Obviously, it couldn't demonstrate problem 1, so I didn't use it, but even that one shows problem 2.
But the interesting parts is that the corruption there is not only seen on the title screen, but while consistent, it differs between different LANG values.
https://bugs.winehq.org/show_bug.cgi?id=48174
--- Comment #35 from Esme Povirk madewokherd@gmail.com --- Looking back at this, I think I intended to commit Nikolay's fix as well, and forgot. I'll try to get it in for the next release.
https://bugs.winehq.org/show_bug.cgi?id=48174
--- Comment #36 from Rafał Mużyło galtgendo@o2.pl --- Well, that's always a solution.
Though the part I kind of agree with the upstream is that fiddling with the things at vector level seems wrong, when most likely only code paths relevant to string conversion (and not all of them) are affected...
https://bugs.winehq.org/show_bug.cgi?id=48174
--- Comment #37 from Nikolay Sivov bunglehead@gmail.com --- The issue with allocation was straightforward as I remember, and unrelated to conversion, and probably this report.
https://bugs.winehq.org/show_bug.cgi?id=48174
--- Comment #38 from Rafał Mużyło galtgendo@o2.pl --- ...
So, I've kept digging in random places and stumbled upon this https://github.com/dotnet/runtime/pull/35190 - as of now still open.
Well, that seems to be the opposite direction, but that alignment change... What are the chances that native does it in other places ?
https://bugs.winehq.org/show_bug.cgi?id=48174
--- Comment #39 from Nikolay Sivov bunglehead@gmail.com --- I was referring to this one [1]. It's unrelated to string handling, let alone marshaling to and from some native string types; it's purely about assumptions on returned vector, exposed by unsafe access.
[1] https://github.com/mono/mono/issues/16988
https://bugs.winehq.org/show_bug.cgi?id=48174
--- Comment #40 from Rafał Mużyło galtgendo@o2.pl --- ...OK, lets hope I cooled down sufficiently to respond to that rationally...
I actually was thinking about your proposed patch when I've seen that PR.
For example, mono_gc_alloc_vector in metadata/sgen-mono.c already aligns to 8, what if it actually should align to 16 ?
That is, you *unconditionally* add that SIZEOF_VOID_P padding, which will a step later be aligned to 8. What if this problem means that 8 is simply not enough ?
https://bugs.winehq.org/show_bug.cgi?id=48174
--- Comment #41 from Nikolay Sivov bunglehead@gmail.com --- What happens if requested size is multiple of the size of alignment?
https://bugs.winehq.org/show_bug.cgi?id=48174
--- Comment #42 from Rafał Mużyło galtgendo@o2.pl --- ...also, that's likely explained by some part of wine-mono build process, but I feel like asking: why doesn't your patch make the similar change in metadata/boehm-gc.c ?
https://bugs.winehq.org/show_bug.cgi?id=48174
--- Comment #43 from Rafał Mużyło galtgendo@o2.pl --- The question from comment 40 is mostly driven by that only *some* of the strings are affected by the problem. Maybe that's random, then again, maybe not ?
Though if it was just an alignment problem, the proportion would likely be reversed: there seem to be more unaffected strings than the affected ones...

• _Tasks to perform_:
**A.** What does the Wine bug discussion say on these points?
(i) Who wrote Comment #35?
(ii) To what value does mono_gc_alloc_vector in metadata/sgen-mono.c already align, according to Comment #40?
(iii) Which does Comment #43 say there seem to be more of, affected or unaffected strings?
**B.** Which numbered comments in the Wine bug discussion have a heading that names Rafał Mużyło as the author? List all their numbers.

• _Recorded information_:
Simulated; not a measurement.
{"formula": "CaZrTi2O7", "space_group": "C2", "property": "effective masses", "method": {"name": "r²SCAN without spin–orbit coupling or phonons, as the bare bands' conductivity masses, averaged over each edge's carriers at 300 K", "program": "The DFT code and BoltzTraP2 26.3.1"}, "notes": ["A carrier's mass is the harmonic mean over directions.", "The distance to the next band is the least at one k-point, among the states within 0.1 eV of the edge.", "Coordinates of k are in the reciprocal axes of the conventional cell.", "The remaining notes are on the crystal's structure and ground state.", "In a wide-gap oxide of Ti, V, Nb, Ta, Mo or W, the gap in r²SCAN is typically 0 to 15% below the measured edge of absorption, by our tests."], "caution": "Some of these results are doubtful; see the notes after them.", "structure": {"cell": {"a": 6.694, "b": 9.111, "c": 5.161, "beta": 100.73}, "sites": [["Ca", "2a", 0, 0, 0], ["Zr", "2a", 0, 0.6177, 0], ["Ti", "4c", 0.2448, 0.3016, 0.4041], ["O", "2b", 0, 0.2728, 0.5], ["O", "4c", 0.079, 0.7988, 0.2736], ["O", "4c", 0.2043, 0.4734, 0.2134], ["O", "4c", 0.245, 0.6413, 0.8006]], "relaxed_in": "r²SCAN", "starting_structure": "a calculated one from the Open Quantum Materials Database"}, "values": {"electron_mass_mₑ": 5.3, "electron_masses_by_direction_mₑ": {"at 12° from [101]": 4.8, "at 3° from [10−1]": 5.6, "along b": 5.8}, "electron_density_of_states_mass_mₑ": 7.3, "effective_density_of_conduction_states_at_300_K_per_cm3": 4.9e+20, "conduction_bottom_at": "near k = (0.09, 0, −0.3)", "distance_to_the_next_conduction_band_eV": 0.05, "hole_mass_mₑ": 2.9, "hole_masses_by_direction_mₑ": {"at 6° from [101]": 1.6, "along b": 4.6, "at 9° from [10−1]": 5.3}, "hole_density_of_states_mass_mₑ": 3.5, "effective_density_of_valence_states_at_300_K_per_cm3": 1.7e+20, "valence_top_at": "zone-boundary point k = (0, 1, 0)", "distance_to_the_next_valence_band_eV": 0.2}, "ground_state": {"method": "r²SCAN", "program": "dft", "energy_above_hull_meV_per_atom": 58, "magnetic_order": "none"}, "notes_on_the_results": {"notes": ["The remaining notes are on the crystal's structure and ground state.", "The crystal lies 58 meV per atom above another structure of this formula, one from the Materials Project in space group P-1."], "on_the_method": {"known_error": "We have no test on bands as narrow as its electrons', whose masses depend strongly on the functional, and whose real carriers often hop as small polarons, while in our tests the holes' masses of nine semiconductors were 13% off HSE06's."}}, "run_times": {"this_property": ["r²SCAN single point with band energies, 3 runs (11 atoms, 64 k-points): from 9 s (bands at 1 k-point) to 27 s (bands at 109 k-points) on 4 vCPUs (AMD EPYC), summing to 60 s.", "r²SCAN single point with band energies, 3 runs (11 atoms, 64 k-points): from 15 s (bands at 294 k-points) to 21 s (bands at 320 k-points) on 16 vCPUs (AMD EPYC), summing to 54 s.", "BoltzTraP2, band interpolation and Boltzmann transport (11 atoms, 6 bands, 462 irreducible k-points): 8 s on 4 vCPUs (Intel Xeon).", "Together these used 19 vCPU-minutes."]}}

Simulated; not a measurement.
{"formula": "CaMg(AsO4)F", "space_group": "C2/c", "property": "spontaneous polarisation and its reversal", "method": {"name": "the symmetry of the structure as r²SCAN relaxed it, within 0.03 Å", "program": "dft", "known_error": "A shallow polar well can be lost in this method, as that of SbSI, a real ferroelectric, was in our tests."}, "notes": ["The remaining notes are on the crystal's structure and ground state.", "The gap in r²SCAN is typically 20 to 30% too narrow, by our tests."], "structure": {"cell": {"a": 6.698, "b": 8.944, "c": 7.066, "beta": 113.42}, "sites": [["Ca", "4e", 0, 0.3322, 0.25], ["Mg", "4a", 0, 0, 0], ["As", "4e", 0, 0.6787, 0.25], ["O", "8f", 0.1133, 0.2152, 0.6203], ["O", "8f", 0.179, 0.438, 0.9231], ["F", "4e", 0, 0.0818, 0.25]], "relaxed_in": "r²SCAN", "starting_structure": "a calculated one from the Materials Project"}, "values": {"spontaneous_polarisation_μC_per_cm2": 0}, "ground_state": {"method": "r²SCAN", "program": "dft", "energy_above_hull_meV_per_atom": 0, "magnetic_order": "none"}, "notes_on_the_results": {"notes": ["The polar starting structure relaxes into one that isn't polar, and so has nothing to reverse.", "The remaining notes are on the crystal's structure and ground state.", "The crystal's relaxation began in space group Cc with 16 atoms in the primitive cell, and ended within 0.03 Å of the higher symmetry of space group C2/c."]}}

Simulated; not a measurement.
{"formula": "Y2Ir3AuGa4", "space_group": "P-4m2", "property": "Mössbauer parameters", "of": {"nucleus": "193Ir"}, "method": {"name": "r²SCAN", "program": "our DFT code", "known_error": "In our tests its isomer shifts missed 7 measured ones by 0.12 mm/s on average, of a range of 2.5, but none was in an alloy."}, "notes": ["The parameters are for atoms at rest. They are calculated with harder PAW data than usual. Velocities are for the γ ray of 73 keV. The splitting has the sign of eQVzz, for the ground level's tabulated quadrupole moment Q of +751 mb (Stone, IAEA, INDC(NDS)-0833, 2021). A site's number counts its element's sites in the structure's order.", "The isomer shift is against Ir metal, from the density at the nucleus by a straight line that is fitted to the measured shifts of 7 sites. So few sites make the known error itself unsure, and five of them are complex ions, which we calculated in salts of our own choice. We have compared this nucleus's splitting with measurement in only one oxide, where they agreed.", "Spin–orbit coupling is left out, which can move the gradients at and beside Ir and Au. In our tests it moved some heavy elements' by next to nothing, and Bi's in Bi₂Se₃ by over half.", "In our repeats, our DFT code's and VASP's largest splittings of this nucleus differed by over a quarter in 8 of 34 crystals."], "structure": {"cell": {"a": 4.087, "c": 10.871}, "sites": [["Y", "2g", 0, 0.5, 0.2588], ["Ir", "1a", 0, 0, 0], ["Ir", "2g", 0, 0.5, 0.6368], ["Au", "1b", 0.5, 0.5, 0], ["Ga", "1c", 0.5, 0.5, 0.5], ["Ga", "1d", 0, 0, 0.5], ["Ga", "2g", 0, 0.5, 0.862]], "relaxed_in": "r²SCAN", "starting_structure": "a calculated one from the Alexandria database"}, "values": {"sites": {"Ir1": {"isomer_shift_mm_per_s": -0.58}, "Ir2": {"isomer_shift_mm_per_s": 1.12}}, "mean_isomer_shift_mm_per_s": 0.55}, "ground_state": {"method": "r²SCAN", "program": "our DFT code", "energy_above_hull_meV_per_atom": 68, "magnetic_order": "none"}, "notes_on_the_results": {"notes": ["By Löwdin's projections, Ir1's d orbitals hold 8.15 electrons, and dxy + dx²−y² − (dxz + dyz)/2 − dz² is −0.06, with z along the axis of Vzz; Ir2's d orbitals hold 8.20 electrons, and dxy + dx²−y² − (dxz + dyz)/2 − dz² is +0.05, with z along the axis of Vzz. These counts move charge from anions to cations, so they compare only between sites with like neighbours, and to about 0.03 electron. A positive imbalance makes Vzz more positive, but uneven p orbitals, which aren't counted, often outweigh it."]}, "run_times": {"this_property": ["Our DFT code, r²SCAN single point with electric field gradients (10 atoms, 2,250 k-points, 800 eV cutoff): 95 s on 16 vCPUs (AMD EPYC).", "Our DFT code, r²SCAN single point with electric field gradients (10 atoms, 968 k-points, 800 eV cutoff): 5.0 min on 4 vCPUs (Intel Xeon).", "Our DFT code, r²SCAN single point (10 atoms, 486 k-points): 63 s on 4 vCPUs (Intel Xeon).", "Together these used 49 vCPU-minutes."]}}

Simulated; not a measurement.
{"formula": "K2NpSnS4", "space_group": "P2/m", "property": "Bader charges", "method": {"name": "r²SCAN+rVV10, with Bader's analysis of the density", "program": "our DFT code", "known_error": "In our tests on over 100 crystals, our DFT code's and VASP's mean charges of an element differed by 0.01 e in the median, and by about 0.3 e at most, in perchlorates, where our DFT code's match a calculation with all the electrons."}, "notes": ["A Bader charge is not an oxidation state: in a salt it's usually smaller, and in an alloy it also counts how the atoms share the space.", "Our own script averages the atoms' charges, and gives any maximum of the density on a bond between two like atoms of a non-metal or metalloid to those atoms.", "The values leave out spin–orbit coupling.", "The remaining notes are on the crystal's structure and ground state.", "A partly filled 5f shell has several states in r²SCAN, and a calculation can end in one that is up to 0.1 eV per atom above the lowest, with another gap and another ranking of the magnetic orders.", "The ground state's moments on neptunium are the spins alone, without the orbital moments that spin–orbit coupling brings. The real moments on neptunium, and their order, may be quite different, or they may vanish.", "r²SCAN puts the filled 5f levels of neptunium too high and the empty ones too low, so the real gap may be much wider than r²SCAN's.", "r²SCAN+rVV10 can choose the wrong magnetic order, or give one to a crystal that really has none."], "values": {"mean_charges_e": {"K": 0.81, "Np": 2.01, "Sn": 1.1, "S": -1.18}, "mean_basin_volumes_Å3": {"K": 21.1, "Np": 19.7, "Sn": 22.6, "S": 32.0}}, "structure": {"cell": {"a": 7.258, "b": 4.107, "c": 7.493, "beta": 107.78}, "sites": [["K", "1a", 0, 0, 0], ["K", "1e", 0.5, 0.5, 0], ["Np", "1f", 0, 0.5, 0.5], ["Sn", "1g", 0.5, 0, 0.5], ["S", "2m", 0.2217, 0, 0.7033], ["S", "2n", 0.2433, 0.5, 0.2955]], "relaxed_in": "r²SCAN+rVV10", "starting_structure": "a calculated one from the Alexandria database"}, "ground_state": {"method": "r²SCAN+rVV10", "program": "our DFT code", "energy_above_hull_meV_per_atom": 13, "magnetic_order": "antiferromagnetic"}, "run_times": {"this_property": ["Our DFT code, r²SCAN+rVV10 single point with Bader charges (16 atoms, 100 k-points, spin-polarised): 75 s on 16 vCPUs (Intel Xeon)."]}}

...

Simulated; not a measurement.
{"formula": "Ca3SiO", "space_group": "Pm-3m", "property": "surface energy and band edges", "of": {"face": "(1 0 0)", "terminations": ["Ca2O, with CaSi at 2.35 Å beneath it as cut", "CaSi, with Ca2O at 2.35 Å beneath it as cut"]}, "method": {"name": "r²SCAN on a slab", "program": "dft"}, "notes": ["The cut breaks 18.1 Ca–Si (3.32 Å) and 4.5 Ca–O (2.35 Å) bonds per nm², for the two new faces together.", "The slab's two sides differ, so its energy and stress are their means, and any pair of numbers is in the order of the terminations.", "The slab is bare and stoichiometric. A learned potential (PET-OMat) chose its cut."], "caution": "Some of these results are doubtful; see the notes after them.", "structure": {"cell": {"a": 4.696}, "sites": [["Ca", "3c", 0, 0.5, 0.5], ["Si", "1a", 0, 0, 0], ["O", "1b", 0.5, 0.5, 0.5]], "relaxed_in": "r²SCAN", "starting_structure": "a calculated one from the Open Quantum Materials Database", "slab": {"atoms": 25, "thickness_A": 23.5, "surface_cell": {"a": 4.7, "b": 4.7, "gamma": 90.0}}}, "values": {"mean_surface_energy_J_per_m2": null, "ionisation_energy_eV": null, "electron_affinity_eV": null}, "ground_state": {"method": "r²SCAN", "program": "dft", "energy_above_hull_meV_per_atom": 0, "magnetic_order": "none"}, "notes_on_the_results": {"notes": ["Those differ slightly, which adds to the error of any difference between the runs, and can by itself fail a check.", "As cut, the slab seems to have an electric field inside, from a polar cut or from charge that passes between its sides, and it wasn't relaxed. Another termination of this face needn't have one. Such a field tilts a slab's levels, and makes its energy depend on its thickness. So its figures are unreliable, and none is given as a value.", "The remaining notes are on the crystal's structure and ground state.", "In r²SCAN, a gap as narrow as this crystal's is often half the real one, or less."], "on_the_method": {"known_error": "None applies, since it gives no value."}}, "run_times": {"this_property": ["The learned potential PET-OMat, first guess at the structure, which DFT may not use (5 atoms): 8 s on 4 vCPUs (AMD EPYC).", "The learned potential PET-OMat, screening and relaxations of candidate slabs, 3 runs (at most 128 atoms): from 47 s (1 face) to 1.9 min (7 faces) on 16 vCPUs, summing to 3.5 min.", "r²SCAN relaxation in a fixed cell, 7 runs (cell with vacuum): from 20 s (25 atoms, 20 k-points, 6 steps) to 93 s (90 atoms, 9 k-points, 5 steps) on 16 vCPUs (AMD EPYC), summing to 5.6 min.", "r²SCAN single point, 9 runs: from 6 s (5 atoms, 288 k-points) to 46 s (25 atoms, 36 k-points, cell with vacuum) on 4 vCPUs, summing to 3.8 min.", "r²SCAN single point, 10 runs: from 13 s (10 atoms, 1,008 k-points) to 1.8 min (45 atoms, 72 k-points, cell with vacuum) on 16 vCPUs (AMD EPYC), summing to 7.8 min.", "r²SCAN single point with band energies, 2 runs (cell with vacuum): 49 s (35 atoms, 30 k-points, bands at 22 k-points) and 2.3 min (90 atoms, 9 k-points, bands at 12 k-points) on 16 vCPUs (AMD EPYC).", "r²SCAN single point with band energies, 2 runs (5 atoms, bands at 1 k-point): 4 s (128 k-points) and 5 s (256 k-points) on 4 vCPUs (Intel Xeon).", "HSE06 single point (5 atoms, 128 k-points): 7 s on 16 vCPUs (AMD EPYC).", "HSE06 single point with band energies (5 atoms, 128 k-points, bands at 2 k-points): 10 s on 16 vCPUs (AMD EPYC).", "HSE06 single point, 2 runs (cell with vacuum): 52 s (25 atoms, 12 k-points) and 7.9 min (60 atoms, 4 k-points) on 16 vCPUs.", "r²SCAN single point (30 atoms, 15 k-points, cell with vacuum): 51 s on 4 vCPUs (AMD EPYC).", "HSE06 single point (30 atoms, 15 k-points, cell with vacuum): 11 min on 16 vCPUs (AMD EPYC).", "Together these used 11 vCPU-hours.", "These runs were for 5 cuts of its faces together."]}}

...

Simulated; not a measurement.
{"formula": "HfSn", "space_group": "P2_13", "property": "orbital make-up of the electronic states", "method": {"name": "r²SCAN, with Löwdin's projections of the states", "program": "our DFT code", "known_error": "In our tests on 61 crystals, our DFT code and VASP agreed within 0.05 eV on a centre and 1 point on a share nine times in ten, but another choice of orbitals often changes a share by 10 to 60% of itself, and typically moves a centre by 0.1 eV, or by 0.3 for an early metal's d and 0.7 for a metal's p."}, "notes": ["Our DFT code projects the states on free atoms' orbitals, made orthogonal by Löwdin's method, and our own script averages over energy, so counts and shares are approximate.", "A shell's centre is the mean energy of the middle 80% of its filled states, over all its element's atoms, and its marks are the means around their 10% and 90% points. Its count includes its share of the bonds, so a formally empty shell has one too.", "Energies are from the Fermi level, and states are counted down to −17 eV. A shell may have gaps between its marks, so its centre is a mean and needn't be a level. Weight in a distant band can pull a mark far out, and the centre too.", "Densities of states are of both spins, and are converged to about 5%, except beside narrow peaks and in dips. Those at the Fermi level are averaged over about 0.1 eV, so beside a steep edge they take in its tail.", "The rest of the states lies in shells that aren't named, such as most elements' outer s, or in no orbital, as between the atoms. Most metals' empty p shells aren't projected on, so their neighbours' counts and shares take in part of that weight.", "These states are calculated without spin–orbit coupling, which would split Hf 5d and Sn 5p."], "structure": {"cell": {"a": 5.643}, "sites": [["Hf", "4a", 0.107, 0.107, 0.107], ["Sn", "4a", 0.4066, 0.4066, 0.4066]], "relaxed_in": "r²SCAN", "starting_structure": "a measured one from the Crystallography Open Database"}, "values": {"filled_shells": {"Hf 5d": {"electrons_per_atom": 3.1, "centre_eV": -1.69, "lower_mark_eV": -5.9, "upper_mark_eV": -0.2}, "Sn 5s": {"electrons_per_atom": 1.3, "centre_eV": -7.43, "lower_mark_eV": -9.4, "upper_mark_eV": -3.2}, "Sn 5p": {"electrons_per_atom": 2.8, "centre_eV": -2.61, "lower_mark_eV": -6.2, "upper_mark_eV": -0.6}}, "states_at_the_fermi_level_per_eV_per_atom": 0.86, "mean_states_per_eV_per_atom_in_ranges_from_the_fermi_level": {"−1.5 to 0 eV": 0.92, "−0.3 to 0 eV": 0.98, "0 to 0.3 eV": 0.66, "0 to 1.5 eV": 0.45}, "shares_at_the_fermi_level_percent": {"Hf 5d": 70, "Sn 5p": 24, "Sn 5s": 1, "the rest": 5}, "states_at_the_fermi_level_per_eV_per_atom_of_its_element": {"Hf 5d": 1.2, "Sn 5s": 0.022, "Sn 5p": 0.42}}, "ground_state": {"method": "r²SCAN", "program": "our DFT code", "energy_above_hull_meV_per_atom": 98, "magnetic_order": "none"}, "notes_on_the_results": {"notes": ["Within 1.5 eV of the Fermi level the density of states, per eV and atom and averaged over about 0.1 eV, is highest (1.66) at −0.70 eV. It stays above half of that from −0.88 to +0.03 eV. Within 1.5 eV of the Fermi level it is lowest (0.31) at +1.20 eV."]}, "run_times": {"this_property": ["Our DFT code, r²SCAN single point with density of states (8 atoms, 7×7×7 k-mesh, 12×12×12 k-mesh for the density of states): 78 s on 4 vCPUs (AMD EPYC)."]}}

• _Response list_:
**A.**
(i) Esme Povirk
(ii) 8
(iii) Unaffected strings

**B.**
- #36
- #38
- #40
- #42
- #43